Meijer Gardens gains gift of sculptor Pepper’s artistic archive

Untitled; Studies for Stainless Steel Sculptures by Beverly Pepper. (Supplied)

WKTV staff

 

Iconic American sculptor Beverly Pepper — whose monumental sculpture “Galileo’s Wedge” dominates one area of the Frederik Meijer Gardens & Sculpture Park — is giving the Grand Rapids area a present on her 94th birthday.

 

“Galileo’s Wedge” (2009) by Beverly Pepper, measuring roughly 35 feet in height. (Frederik Meijer Gardens & Sculpture Park/William J. Hebert)

Meijer Gardens today announced the gift to its permanent collection of Pepper’s expansive print and drawing archives. The collection includes works spanning seven decades of of her artistic life including hundreds of drawings, prints, works on paper and notebooks – many containing sketches of her major sculptural endeavors.

 

Also Tuesday, Meijer Gardens announced it will host a retrospective exhibition of work drawn from the archives in early 2018.

 

“The enormity of Beverly Pepper’s gift cannot be understated,” Joseph Becherer, chief curator and vice president of Meijer Gardens, said in supplied material. “Drawing has been an integral part of her artistic practice, but like her printmaking, is little known even to scholars.”

 

Beverly Pepper at her studio. (Supplied/George Tatge)
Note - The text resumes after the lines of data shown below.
Pd-Cu-Zn-Al compound PdCuZnAl in #99, (110) surface plane, 6.4 Å thick by TASK (remark: doubtful) => electronic DOS in a window of about ±0.2 eV centered on the Fermi energy 0.351 states/eV per atom
Ag-Cu compound Ag7Cu2 in #164, (10-11) surface plane, 9.7 Å thick by r2SCAN => electronic DOS in a window of about ±0.2 eV centered on the Fermi energy 0.262 states/eV per atom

| Formula | Space group | Case | Theory | Result |
|---|---|---|---|---|
| AgMo | #166 | - | DFT (LDA) | density of states N(E) averaged over approximately EF ± 0.2 eV 0.753 states/eV per atom; avg. Fermi velocity vF 5.922 10⁵ m/s |
| GaInNSb | #160 | - | r2SCAN+D3(BJ) | density of states N(E) averaged over approximately EF ± 0.2 eV 0.154 states/eV per atom |
| Ni2PAs | #187 | under biaxial strain of +2% in the (0001) plane | DFT-PBEsol | density of states N(E) averaged over approximately EF ± 0.2 eV 0.561 states/eV per atom; energy relative to the unstrained structure 8.704 meV atom⁻¹; mean biaxial stress (tension positive) 5.277 GPa |
| CsCl-type InRh | #221 | - | rev-vdW-DF2 | density of states N(E) averaged over approximately EF ± 0.2 eV 0.597 states/eV per atom; avg. Fermi velocity vF 3.910 10⁵ m/s |
| Zn6AgAu | #166 | - | DFT-PBE | density of states N(E) averaged over approximately EF ± 0.2 eV 0.221 states/eV per atom |
| HfTiN2 | P-6m2 | - | DFT (r2SCAN) | density of states N(E) averaged over approximately EF ± 0.2 eV 0.275 states/eV per atom |
| VTiSi4 | #38 | +3% axial strain in the [001] direction | revTPSS | density of states N(E) averaged over approximately EF ± 0.2 eV 0.516 states/eV per atom |
| Ti2CN | #59 | +1.6% [100] uniaxial strain, lateral dimensions fixed | DFT-PBEsol | density of states N(E) averaged over approximately EF ± 0.2 eV 0.288 states/eV per atom; energy relative to the unstrained structure 4.004 meV atom⁻¹; σ (uniaxial, tension positive) 8.468 GPa |
| Ta5Nb | P2/m | +0.5% biaxial strain in the (001) plane | DFT-PBE | density of states N(E) averaged over approximately EF ± 0.2 eV 1.330 states/eV per atom |
| Ga2PdLu | #65 | at the lattice parameters of LaPdGa2 | DFT (r2SCAN) | density of states N(E) averaged over approximately EF ± 0.2 eV 0.439 states/eV per atom |
| PdCo3 | #12 | under biaxial strain of +0.75% in the (001) plane | DFT-PBEsol | density of states N(E) averaged over approximately EF ± 0.2 eV 1.008 states/eV per atom; spin polarization P close to the Fermi level -72.10 %; max. atomic spin moment ms 1.739 Bohr magnetons |
| MoW4N5 | #38 | - | DFT-PBEsol | density of states N(E) averaged over approximately EF ± 0.2 eV 0.526 states/eV per atom |
| Ti2SbAsTe5 | #156 | - | LAK | density of states N(E) averaged over approximately EF ± 0.2 eV 0.737 states/eV per atom |
| SbBiCl4I4 | Pmmm | on the lattice of SbNbCl4I4 | PBE+D3(BJ) | density of states N(E) averaged over approximately EF ± 0.2 eV 0.466 states/eV per atom |
| AlB3N3Sb | Pmm2 | - | TPSS | density of states N(E) averaged over approximately EF ± 0.2 eV 0.107 states/eV per atom |
| Be | #194 | - | revPBE | density of states N(E) averaged over approximately EF ± 0.2 eV 0.060 states/eV per atom |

{"formula": "PPt5Zn", "sg": "No. 123", "case": "at a pressure of 5 GPa", "xc": "r²SCAN", "volume strain ε_V [%]": -2.005}
{"formula": "ordered Tl2Se2.5Te0.5", "sg": "No. 87", "case": "at a pressure of 0.5 GPa", "xc": "r²SCAN", "volume strain ε_V [%]": -1.296}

Formula & Space group & Theory & Result \\
\hline
GdEu₂SbO₆ & I4/m & r2SCAN meta-GGA & electron density of states mass 0.27 m_e; effective density of conduction states at 300 K 3.6e+18 per cm³; distance to the next conduction band of its spin 0.48 eV; distance to the conduction bottom of the other spin 0.36 eV; hole density of states mass 39 m_e; effective density of valence states at 300 K 6.1e+21 per cm³ \\
Co₃Cu₂O₈ & P1̄ & r2SCAN+U & electron density of states mass 3.2 m_e; effective density of conduction states at 300 K 1.4e+20 per cm³; distance to the next conduction band of its spin 0.34 eV; hole mass 1.9 m_e; hole density of states mass 2.8 m_e; effective density of valence states at 300 K 1.2e+20 per cm³ \\
PuTlSe₄ & P4/nbm & r2SCAN+rVV10 & electron density of states mass 3.3 m_e; effective density of conduction states at 300 K 1.5e+20 per cm³; distance to the next conduction band of its spin 0.05 eV; hole mass 2.1 m_e; hole density of states mass 3.4 m_e; effective density of valence states at 300 K 1.6e+20 per cm³ \\
FeLi₃O₄ & P2/c & r2SCAN+U & electron density of states mass 10 m_e; effective density of conduction states at 300 K 8e+20 per cm³; distance to the next conduction band of its spin 0.06 eV; hole mass 2.6 m_e; hole density of states mass 3.9 m_e; effective density of valence states at 300 K 2e+20 per cm³ \\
{"formula": "ScGe2SbSeS4", "sg": "Cm", "xc": "HSE06 hybrid DFT", "remark": "doubtful: the cell and its end members may not have kept one structure", "energy of mixing from ScGe2SbSe5 and ScGe2SbS5 in the Cm structure [meV/atom]": 5.221}
{"formula": "ScGe2SbSe4S", "sg": "Cm", "xc": "DFT (PBEsol)", "remark": "doubtful: the cell and its end members may not have kept one structure", "energy of mixing from ScGe2SbSe5 and ScGe2SbS5 in the Cm structure [meV/atom]": 0.104}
At the PBEsol level, Ca1 Cu1 Si3 in I4mm shows a formation energy of -0.34 eV per atom.

At the r2SCAN level, Al1 Nb1 O6 Sr2 in I4/m (ε_[110] = -1.2%, uniaxial) (remark: doubtful) shows a volume of 11.7 Å³ per atom.

According to SevenNet-l3i5 (machine-learned potential), Cd1 Pb2 S2 Se1 in Cm has a lowest optical phonon at the zone centre (negative if imaginary) of 31.98 cm⁻¹.

According to PBEsol, YNi2Cu4 in I4/mmm has a volume of 13.1 Å³ per atom.

At the HSE06 level, La2PdCuGe2 in P-6m2 shows a bulk modulus of 84 GPa.

According to r2SCAN, RuAuZn2 in Fm-3m (on the lattice of RuCuZn2) has an electron-phonon coupling constant λ of 0.083 and an electrons' mean free path at 300 K of 35.35 nm.

According to HSE06, Cd2 O3 Sr1 in P-3m1 has a calculated smallest direct gap of 2.221 eV.

According to PBE0, Na1 Rb1 Sb2 Zn2 in P-3m1 has a calculated band gap of 2.02 eV.

At the HSE12 level, MnFeSi8 in Cmmm (remark: doubtful) shows an energy of mixing from FeSi4 and MnSi4 in the I4/mmm structure of -0.182 meV/atom.

At the SOGGA level, C1 Ge7 in Amm2 (+1.6% (001) biaxial strain) shows a volume of 19.9 Å³ per atom.

At the GW (G0W0@PBE) level, Au1 La1 O2 S1 in P2₁ shows a calculated band gap of 2.56 eV.

At the r2SCAN level, Cu1 Ge1 Ti2 in P4/mmm ((001)-plane biaxial strain: +1%, cell clamped out of plane) (remark: doubtful: differences from other cells or methods may come from unequal k-meshes, smearings or other settings; without LO-TO splitting) shows a highest zone-center phonon frequency of 319 cm⁻¹.

At the rVV10 level, Br4 Cl1 I1 La2 in Amm2 (shear strain of +3.6% between the [010] and [100] directions) shows a calculated smallest direct gap of 2.409 eV.

According to evGW0@PBEsol, AuAlS2 in C2/c (-1.5% biaxial strain in the (001) plane) has a calculated smallest direct gap of 1.871 eV.

At the r2SCAN level, Au2 Ca1 Mg1 in C2/m shows a volume of 22.0 Å³ per atom.

According to PBEsol, C1 Hf2 N3 Ti2 in Pmmm has an elastic Debye temperature of 657.3 K.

We ran DFT-PBEsol on α-SbO₂ and found that its mass density is 6.528 g/cm3, its ⟨d_NN⟩ is 2.003 Å, its lattice parameter a is 5.479 Å, its lattice constant b is 4.842 Å, its cell parameter along the c axis is 11.79 Å and its shortest interatomic distance involving Sb is 1.968 Å. In experiments on it, the density is 6.64 g/cm³ (orthorhombic, 298 K) and a = 5.434, b = 4.809, c = 11.779 Å (diffraction, on the paper's own axes). When Cu2InGaO4 (space group P-3m1) (-2.4% biaxial strain in the (0001) plane) is calculated with MACE-MPA-0+D3(BJ) (machine-learned potential) (remark: without LO-TO splitting), the top zone-centre optical mode is 683 cm⁻¹. We ran DFT-PBEsol on rhombohedral scandium bismuth gallium oxide ScBi₂GaO₆ (space group R3) (-0.5% uniaxial strain along [0001]) and found that its calculated band-gap energy is 3.0 eV. We ran DFT-PBEsol on cubic nickel aluminum carbide Ni₃AlC (space group Pm3̄m) and found that its ΔE_f is -0.2 eV per atom. When orthorhombic rhodium cobalt arsenide RhCoAs (space group Pnma) is calculated with DFT (LDA), the net magnetization is 0.0 μB per atom. When trigonal titanium niobium molybdenum nitride Ti₂NbMoN₄ (space group P3m1) (+1% uniaxial strain along [1-100]) is calculated with PW91, the calculated band-gap energy is 0.0 eV. We ran DFT-PBEsol on orthorhombic Y-Ni-Pb compound YNiPb₃ (space group Cmmm) and found that its electronic density of states near the Fermi level (within about 0.2 eV) is 0.434 states/eV per atom. We ran DFT-r2SCAN on a sheet of VTe2 (remark: without LO-TO splitting) and found that its top zone-centre optical mode is 293 cm⁻¹. We ran MACE-MPA-0 (machine-learned potential) on Sc2GeSi (space group Amm2) (+1% biaxial strain in the (001) plane) and found that its E(ε) − E(0) is 2.618 meV per atom and its mean in-plane stress σ_∥ (positive = tensile) is 2.206 GPa. When ZrSi7C8 (space group P3m1) is calculated with DFT-PBE, the m_h* (harmonic average over directions) is 0.321 m_0. We ran MACE-MPA-0 (machine-learned potential) on orthorhombic manganese aluminum telluride MnAl₂Te₄ (space group Fmm2) (-2.4% biaxial strain in the (001) plane) and found that its volume is 32 Å^3/atom. When tetragonal strontium scandium tantalum oxide Sr₂ScTaO₆ (space group P4/mmm) (+3.6% shear strain between [110] and [001]) is calculated with DFT (LDA), the calculated band-gap energy is 1.2 eV.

Simulation summary

We ran r2SCAN+rVV10 on HgInSeCl [P3m1] and found that its In–Cl nearest-neighbor distance is 2.33 angstrom, its In–Se nearest-neighbor distance is 2.61 angstrom and its Hg–Cl nearest-neighbor distance is 3.52 angstrom.
We ran r²SCAN on triclinic disilver dimolybdate and found that its rigidity modulus is 17.9 GPa, its Young's modulus E is 49.0 GPa, its Poisson ratio is 0.37, its density is 5.90 g/cm^3, its bulk modulus under hydrostatic loading is 51.0 GPa and its universal anisotropy is 1.6.
We ran r²SCAN on trigonal Ca1 Ga2 Pd2 Y1 [P-3m1] and found that its hyperbolic window width is 0.00 eV and its average interband ε₂ between 800 and 2500 nm is 27.
We ran r2SCAN+U on tetragonal F6 Li1 Ni1 Rb2 [I4/mmm] and found that its electron effective mass is 10.00 m_e.
When tetragonal Ca1 Zn8 [I4/mmm] is calculated with r²SCAN, the hyperbolic window width is 0.00 eV and the average interband ε₂ between 800 and 2500 nm is 82.
When orthorhombic Ni2 Ti3 [Pmmm] is calculated with r²SCAN, the formation energy is -0.28 eV atom⁻¹.
When trigonal Co1 O6 Pt1 Sb1 [P-31c] is calculated with r2SCAN+U, the Co 3d projected DOS at the Fermi level (states/eV per Co atom) is 0.43, the Pt 5d projected DOS at the Fermi level (states/eV per Pt atom) is 0.68, the Sb 5s projected DOS at the Fermi level (states/eV per Sb atom) is 0.008, the Sb 5p projected DOS at the Fermi level (states/eV per Sb atom) is 0.019 and the O 2p projected DOS at the Fermi level (states/eV per O atom) is 0.31.
We ran r2SCAN+rVV10 on cubic Sb4 Th3 [I-43d] and found that its me* (DOS) is 0.47 m_e, its effective DOS Nc (T = 300 K) is 8e+18 cm⁻³, its splitting between the lowest and second-lowest conduction bands is 0.00 eV, its hole effective mass is 0.61 m_e, its hole DOS effective mass is 4.4 m_e and its valence band effective density of states Nv at 300 K is 2.3e+20 cm⁻³.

DFT results

Ni2RuGa3 (P-3m1, no. 164) / DFT-PBE (remark: doubtful: it includes the strain energy of another functional's geometry) / ΔH_mix relative to RuGa (Pm-3m) and NiGa (Pm-3m) 13.71 meV atom⁻¹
DFT-r2SCAN run on hexagonal calcium gallium silicide CaGaSi (P-6m2, #187) finished: ρ × λ (worst axis) = 29.1 ×10⁻¹⁶ Ω m²
DFT-r2SCAN run on Sc6AsSe2S3 (C2/m) finished: ρ × λ (worst axis) = 26.2 ×10⁻¹⁶ Ω m²
DFT-r2SCAN run on hexagonal Fe6Ge2Si (P-62m, #189) finished: Fe 3d partial density of states at the Fermi level per eV per Fe atom = 0.41, Ge 4s partial density of states at the Fermi level per eV per Ge atom = 0.027, Ge 4p partial density of states at the Fermi level per eV per Ge atom = 0.12, Si 3p partial density of states at the Fermi level per eV per Si atom = 0.068
r²SCAN+rVV10 run on orthorhombic PtC4N2H16Cl6 (Immm, #71) finished: calculated electronic band gap = 2.44 eV
r²SCAN+U run on monoclinic lithium magnesium uranium oxide Li3Mg2UO6 (C2/m, #12) finished: volume per atom = 10.3 Å³ per atom
DFT-r2SCAN run on tetragonal Ba2Fe2OSe2F2 (I4/mmm, #139) finished: Pugh's ratio B/G = 1.92, compressional wave velocity = 4.51 km s⁻¹, shear sound velocity = 2.50 km s⁻¹, mean acoustic wave velocity = 2.79 km s⁻¹, T_Debye = 310 K, κ_ph,min = 0.74 W m⁻¹ K⁻¹
DFT-HSE06 run on monoclinic rubidium thallium protactinium telluride RbTl2PaTe4 (P2/m, #10) finished: calculated E_g (direct) = 1.33 eV, calculated E_g^SOC = 0.64 eV, calculated smallest direct gap including spin–orbit coupling (SOC) = 1.08 eV
r²SCAN+rVV10 run on rhombohedral barium uranium zirconium sulfide Ba3UZrS6 (R-3c, #167) finished: electron density-of-states effective mass = 2.5 m_0, N_C (300 K) = 1e+20 cm^-3, energy of the next same-spin conduction band above the lowest conduction band = 0.00 eV, energy of the opposite-spin conduction band minimum above the CBM = 0.01 eV, hole effective mass = 1.0 m_0, hole DOS mass m_dh = 3.9 m_0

First-principles data

| Compound | Symmetry | observed | Theory | Result |
|---|---|---|---|---|
| MgZnHgTe3 | Imm2, No. 44 | - | LDA | theoretical band gap 0.60 eV |
| theta-tantalum(III) nitride | - | a = 2.94, c = 2.89 Å (single crystal, single-crystal XRD); TaN (phase not stated): density 14.4 g/cm³ | PBEsol | lattice constant a 2.924 Å; lattice constant c 2.871 Å; density 15.23 g/cm³; mean distance to the nearest neighbour 2.216 Å; shortest distance from Ta to its first shell of neighbours 2.216 Å; longest distance from Ta to its first shell of neighbours 2.216 Å |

Computed values

GGA-PBEsol predicts that CsHO (space group No. 36) (lattice fixed to that of FrHO) (remark: doubtful: two programs disagree under PBEsol) has a static dielectric constant of 14.4.

BEEF-vdW predicts that CsAgSe (space group No. 194) has a formation energy of -0.73 eV per atom.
Computed values

Q: What does r²SCAN give for Sr6TaO8 (Fm-3m, no. 225)?
A: The modulus of rigidity is 51 GPa and the Young's modulus (Y) is 128 GPa.

Q: What does r²SCAN give for GdNiRh (Imma)?
A: The modulus of rigidity is 47 GPa and the Young's modulus (Y) is 128 GPa.

Task: estimate the r²SCAN result for Mg3Ga2Se6 (R3, no. 146).
Answer: modulus of rigidity 17 GPa and Young's modulus (Y) 45 GPa

Task: estimate the r²SCAN+D4 result for TiSeS (P2_1/m, no. 11).
Answer: modulus of rigidity 23 GPa and Young's modulus (Y) 57 GPa

Task: estimate the r²SCAN+rVV10 result for Mg2Pt3In (Cmmm, no. 65).
Answer: modulus of rigidity 74 GPa and Young's modulus (Y) 191 GPa

Task: estimate the r²SCAN+U result for Lu24Cu7TiO48 (P1, no. 1).
Answer: modulus of rigidity 73 GPa and Young's modulus (Y) 189 GPa

Task: estimate the r²SCAN result for Au6InAl2 (C2/c, no. 15).
Answer: modulus of rigidity 22 GPa and Young's modulus (Y) 61 GPa

Task: estimate the r²SCAN+D4 result for Ge4Se9 (Pca21).
Answer: modulus of rigidity 9 GPa and Young's modulus (Y) 22 GPa

Task: estimate the r²SCAN+U result for LiTiVO4 (Imma, no. 74).
Answer: modulus of rigidity 72 GPa and Young's modulus (Y) 183 GPa

Q: What does r²SCAN give for LuZnGaO4 (C2/m, no. 12)?
A: The modulus of rigidity is 66 GPa and the Young's modulus (Y) is 175 GPa.

Task: estimate the r²SCAN result for CrB2 (R-3m, no. 166).
Answer: modulus of rigidity 251 GPa and Young's modulus (Y) 582 GPa
In the lab, CrB2 (P6/mmm) shows a shear modulus of 175 GPa (single crystal, 300 K, rectangular parallelepiped resonance) and a Young's modulus of 540 GPa.

Task: estimate the r²SCAN result for Sm2RhGe3 (P6/mmm, no. 191).
Answer: modulus of rigidity 57 GPa and Young's modulus (Y) 143 GPa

Pepper is renowned for her monumental works which often incorporate industrial metals such as iron, bronze and stainless steel, as well as stone. Meijer Gardens engagement with the artist began with 2009 commission of the “Galileo’s Wedge.”

 

Explaining the reason for her gift was made clear in a supplied statement by Pepper: “To have in one location a space to study, compare and sequence my drawings and prints is an exceptional opportunity; I am most grateful to leave this record and have the curatorial team there looking after my work.”

 

Pepper works are part of the collection of The Metropolitan Museum of Art in New York, The Smithsonian Institution in Washington, D.C., Les Jardins du Palais Royal in Paris, France and The Museum of Modern Art in Sapporo, Japan.